-----BEGIN PGP SIGNED MESSAGE----- Hash: SHA512
Hi Roger, I was hoping you'd get to this eventually. :)
Roger Dingledine:
On Sun, Oct 20, 2013 at 09:42:01AM -0700, Gordon Morehouse wrote:
With the slower computers, sometimes too many attempts to connect to the ORPort (I am almost positive as part of TAP circuit building, but not *really* sure) can eventually cause Tor to consume more physmem than available and cause the oom-killer to kill Tor. Also, depending on the crappiness of the user's router, it's effectively a SYN flood, and can crash or impair consumer routers.
This doesn't sound like circuit building.

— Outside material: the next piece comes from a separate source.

Computed values

* F-43m ZnTe(100) on I-42d CuAlTe2(001), fit 3: r2SCAN+rVV10 (remark: not checked against measurements) barrier height for holes going from ZnTe to CuAlTe2 -0.43 eV, barrier height for electrons going from CuAlTe2 to ZnTe -0.41 eV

It sounds like TLS handshakes.
Very good to know.
You see, a new circuit handshake (TAP or NTor) is simply a 512-byte cell sent along an already established TCP connection. So if you're getting flooded by circuit handshakes, it will be traffic (which causes cpu load) but it won't be any new TCP connections.

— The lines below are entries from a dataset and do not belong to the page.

## rhombohedral Bi2Se3 (0001)/orthorhombic ZrGeTe4 (010) heterojunction
r2SCAN+rVV10 with HSE06 band edges results
valence band discontinuity ΔEv (positive if higher in Bi2Se3): -0.908 eV
conduction band discontinuity ΔEc (positive if higher in Bi2Se3): -1.32 eV

## Fm-3m TaC(100) on P41212 Ti5Si4(001)
r2SCAN+rVV10 results
work of separation per unit area: 2.29 J m-2
shortest nearest-neighbor distance across the interface: 1.90 Å
contact potential: 0.112 eV

## tetragonal MoSi2 (110)/hexagonal Zn (0001)
r2SCAN+rVV10 results
work of separation per unit area: 2.26 J m-2
shortest nearest-neighbor distance across the interface: 2.69 Å
contact potential: -0.0368 eV

## cubic HfPdSn (110)/tetragonal Si3Ge (112) [diamond structure (110)]
r2SCAN+rVV10 results
work of separation per unit area: 2.54 J m-2
shortest nearest-neighbor distance across the interface: 2.45 Å
interface dipole: -0.541 eV

## interface of InP with InGaP (In fraction 0.9375) (substrate: InP(001))
HSE06 + spin-orbit coupling results
conduction band discontinuity ΔEc (positive if higher in In0.9375Ga0.0625P): 0.00483 eV
valence band discontinuity ΔEv (positive if higher in InP): -0.0241 eV
computed Eg(InP): 1.38 eV
computed Eg(In0.9375Ga0.0625P): 1.36 eV

## AgPt on amorphous Al2O3
r²SCAN results
remark: a learned potential made the glass; this method failed a lab check: effective work function on HfO₂
Φm,eff: 4.36 eV

## Ni3MnGe2 (P6_3/mmc)
r²SCAN results
volume: 12.4 Å^3/atom

## tetragonal NiSi3P4 (102) contacted by tetragonal TiAl3 (112)
r2SCAN+rVV10 with HSE06 band edges results
remark: this method failed a lab check: a barrier's change between two metals on one substrate
Schottky barrier Φn: 0.485 eV
Schottky barrier Φp: 0.428 eV

## hexagonal Ru (0001)/orthorhombic AlTaO4 (010)
r2SCAN+rVV10 results
shortest nearest-neighbor distance across the interface: 2.15 Å
interface dipole: 1.25 eV

## orthorhombic LaAsTe (101)/cubic ZnTe (100)
r2SCAN+rVV10 results
work of separation per unit area: 0.500 J m-2
shortest nearest-neighbor distance across the interface: 2.66 Å
interface dipole: -0.956 eV

## cubic RuTe2 (110) contacted by cubic CoSi2 (110)
r2SCAN+rVV10 with HSE06 band edges results
remark: this method failed a lab check: a barrier's change between two metals on one substrate
Schottky barrier Φn: -0.356 eV
Schottky barrier Φp: 1.06 eV

## cubic ZnSe (110)/rhombohedral CaSnO3 (01-12), coincidence cell 2
r2SCAN+rVV10 results
work of separation per unit area: 0.891 J m-2
shortest nearest-neighbor distance across the interface: 1.94 Å
interface dipole: 0.978 eV

## orthorhombic ZrGeTe4 (010)/cubic InSb (110) heterojunction
r2SCAN+rVV10 with HSE06 band edges results
valence band discontinuity ΔEv (positive if higher in ZrGeTe4): 0.0945 eV
conduction band discontinuity ΔEc (positive if higher in ZrGeTe4): 0.644 eV

## P63/mmc MnTe(11-20) on F-43m AlAs(110), fit 3
r2SCAN+rVV10 with HSE06 band edges results
valence band discontinuity ΔEv (positive if higher in MnTe): 0.710 eV
conduction band discontinuity ΔEc (positive if higher in MnTe): -0.205 eV

## BiOCl monolayer supported on Cu (111)
r2SCAN+rVV10 with HSE06 band edges results
remark: this method failed a lab check: a barrier's change between two contacts, against spectra
Schottky barrier Φp: 3.80 eV

## FeGa on amorphous HfO2
r²SCAN results
remark: a learned potential made the glass; this method failed a lab check: effective work function on HfO₂
Φm,eff: 3.98 eV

If you're seeing a bunch of new TCP connections, that sounds like clients trying to establish a new OR connection with you. (And those TLS handshakes are done in the core Tor thread, so having a weak CPU while handling a lot of TLS handshakes will cause your other Tor operations to hiccup.)
This is what's going on, and it's often relatively soon after I get my Stable flag.
My solution, so far, is to define (through trial and error on a per-machine basis, since [1] is only officially supporting 3 SBCs right now) limits on how many SYNs may be sent to the ORPort and the DirPort per second. This is done with iptables. I experimented, tuned the parameters and watched traffic for weeks and came up with a pretty good set of limits for a 950MHz Raspberry Pi: 4 SYNs/sec burst 10. (For those about to say the Pi is thus too slow to be used as a relay, it's quite capable of relaying *at least* 2.5Mbps, but *not* when it's getting SYN flooded.)
My first question is to wonder if this flood of clients connections is coming from a few IP addresses or many IP addresses. And to wonder if it's coming from Tor relays or not.
I was lucky enough to catch a "storm" just starting a couple mornings ago, and am going to try to dissect the logs and my realtime observations and provide a report - I expect it'd be useful to more than just me and my single-board computer project.
After watching the data, I noticed that some hosts just try to connect once or twice, or try to connect (during overload conditions) at reasonable intervals of tens of seconds to a few minutes. Other hosts will quadruple-tap the ORPort with SYNs, four in a row, and otherwise be much more aggressive with sending SYNs.
Sounds like you are seeing variations in TCP implementations.
Yep, that's what I figured.
Currently, if a peer violates the 4/sec burst 10 SYN limit more than 5 times in 60 seconds, that peer will be banned for 90 seconds. I'm trying to trim this down to the minimum that will protect the relay, and 90 seconds is a guess given some of my fears, read on...
That brings up a second question: if you *do* let them establish a TLS connection with you, do they stop hammering you? Or do they always want more? How long until they hang up on a connection that you allow to establish.
I'm not entirely sure yet, and I need to do some log-data crunching. Do you know offhand how long it will take Tor to give up on connecting to a peer if it seems down for a while?
First, during a SYN flood type overload, some peers which have *existing* circuits built through the relay and are sending SYNs as normal traffic, will stochastically get "caught" in the filter and banned for a short time.
Wait, what? SYN packets are not part of normal traffic for an established connection.
I incorrectly assumed that new circuit requests began with a TCP handshake. However, *if* the peer were being flooded, and a peer that was already connected to the relay happened to send 4 SYN packets which arrived after other hosts had exceeded the limit for that given second, the unlucky peer would still get banned. David Serrano suggested an amendment to my iptables rules, which I've implemented, which *may* immunize ESTABLISHED connections from the fail2ban ban; he's helping me piece out whether that actually works or not.
What would be good to know from you is how often already-connected peers would be TCP handshaking to a relay's ORPort or DirPort.
So here's the $64,000 question:
If a tor relay has a circuit built through a peer, and the peer starts dropping 100% of packets, how long will it take before the relay with the circuit "gives up" on the circuit and tears it down?
That depends on the TCP implementation on both sides. I imagine the answer varies widely. Which probably isn't what you wanted to hear.
Is there not a piece in Tor's connect-to-peer code which says "try for N seconds, or P retries, then give up?"
Thanks much for your input.
- -Gordon M.